**Exercise details**
In the email reply about the shutdown tool, what check does the tool use to identify kernel threads?

**Quoted passage**
==*==

On Tue, 28 Aug 2018 22:35:38 -0700
Alexei Starovoitov <alexei.starovoitov@...il.com> wrote:

> > Yeah, I have a similar thing happening on shutdown, except that
> > we're talking about a kernel thread here, so that process is
> > ignored by the mentionned killing spree as a result, thus leaving
> > that process running.  
> 
> it's not a kernel thread and sounds like there is a bug in your pid 1
> that is worth fixing.
 
Well, it sure does look like one. By which I mean that looking at
its /proc/$PID entry, one can see that it has an empty command line and
kthreadd as parent (ppid 2), which usually are only true for kernel
threads (unless I'm mistaken).

The tool I'm using to send the signals on shutdown does indeed not use
kill(-1,sig) but instead scans /proc and determines whether or not to
signal a process (thus allowing to ignore a few specific processes to
be killed later on).

Kernel threads are obviously to be skipped, and to identify them it
uses the classic method of checking whether or not it has an empty
command line. As I said, this bpfilter helper does and that's why it is
considered a kernel thread & thus not killed.

This is also what other tools do, like ps or top, which is indeed why
they also show it as a kernel thread ("[none]").

==*==

**Recorded data**

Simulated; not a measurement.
{"formula": "Y2PtGe3", "space_group": "Fmmm", "property": "orbital make-up of the electronic states", "method": {"name": "r²SCAN, with Löwdin's projections of the states", "program": "our DFT code", "known_error": "In our tests on 61 crystals, our DFT code and VASP agreed within 0.05 eV on a centre and 1 point on a share nine times in ten, but another choice of orbitals often changes a share by 10 to 60% of itself, and typically moves a centre by 0.1 eV, or by 0.3 for an early metal's d and 0.7 for a metal's p."}, "notes": ["Our DFT code projects the states on free atoms' orbitals, made orthogonal by Löwdin's method, and our own script averages over energy, so counts and shares are approximate.", "A shell's centre is the mean energy of the middle 80% of its filled states, over all its element's atoms, and its marks are the means around their 10% and 90% points. Its count includes its share of the bonds, so a formally empty shell has one too.", "Energies are from the Fermi level, and states are counted down to −12 eV, or −17 for Y 4d, Ge 4s and Ge 4p. A shell may have gaps between its marks, so its centre is a mean and needn't be a level. Weight in a distant band can pull a mark far out, and the centre too.", "Densities of states are of both spins, and are converged to about 5%, except beside narrow peaks and in dips. Those at the Fermi level are averaged over about 0.1 eV, so beside a steep edge they take in its tail.", "The rest of the states lies in shells that aren't named, such as most elements' outer s, or in no orbital, as between the atoms. Most metals' empty p shells aren't projected on, so their neighbours' counts and shares take in part of that weight.", "The d shell of Y is wide enough to take in part of the neighbours' states, so its weight in the filled states and at the Fermi level can be too high.", "These states are calculated without spin–orbit coupling, which would split Pt 5d."], "values": {"filled_shells": {"Y 4d": {"electrons_per_atom": 2.0, "centre_eV": -2.75, "lower_mark_eV": -8.3, "upper_mark_eV": -0.3}, "Pt 5d": {"electrons_per_atom": 9.0, "centre_eV": -4.08, "lower_mark_eV": -5.8, "upper_mark_eV": -2.2}, "Ge 4s": {"electrons_per_atom": 1.3, "centre_eV": -9.75, "lower_mark_eV": -12.1, "upper_mark_eV": -4.4}, "Ge 4p": {"electrons_per_atom": 3.0, "centre_eV": -3.84, "lower_mark_eV": -8.0, "upper_mark_eV": -1.2}}, "states_at_the_fermi_level_per_eV_per_atom": 0.43, "mean_states_per_eV_per_atom_in_ranges_from_the_fermi_level": {"−1.5 to 0 eV": 0.37, "−0.3 to 0 eV": 0.39, "0 to 0.3 eV": 0.36, "0 to 1.5 eV": 0.38}, "shares_at_the_fermi_level_percent": {"Y 4d": 62, "Ge 4p": 18, "Pt 5d": 10, "Ge 4s": 2, "the rest": 8}, "states_at_the_fermi_level_per_eV_per_atom_of_its_element": {"Y 4d": 0.81, "Pt 5d": 0.25, "Ge 4s": 0.02, "Ge 4p": 0.16}}, "structure": {"cell": {"a": 8.345, "b": 8.22, "c": 14.481}, "sites": [["Y", "8f", 0.25, 0.25, 0.25], ["Y", "8h", 0, 0.2514, 0], ["Pt", "8i", 0, 0, 0.1673], ["Ge", "8i", 0, 0, 0.3331], ["Ge", "16n", 0.2482, 0, 0.0837]], "relaxed_in": "r²SCAN", "starting_structure": "a guess, made by putting other elements into a known structure and scaling its cell"}, "ground_state": {"method": "r²SCAN", "program": "our DFT code", "energy_above_hull_meV_per_atom": 4, "magnetic_order": "none"}, "notes_on_the_results": {"notes": ["Within 1.5 eV of the Fermi level the density of states, per eV and atom and averaged over about 0.1 eV, is highest (0.65) at +1.40 eV. Within 1.5 eV of the Fermi level it is lowest (0.20) at −0.50 eV."]}, "run_times": {"this_property": ["Our DFT code, r²SCAN single point with density of states (12 atoms, 7×7×7 k-mesh, 12×12×12 k-mesh for the density of states): 24 s on 16 vCPUs (AMD EPYC)."]}}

==*==

**Response to the exercise**
It checks whether the process has an empty command line.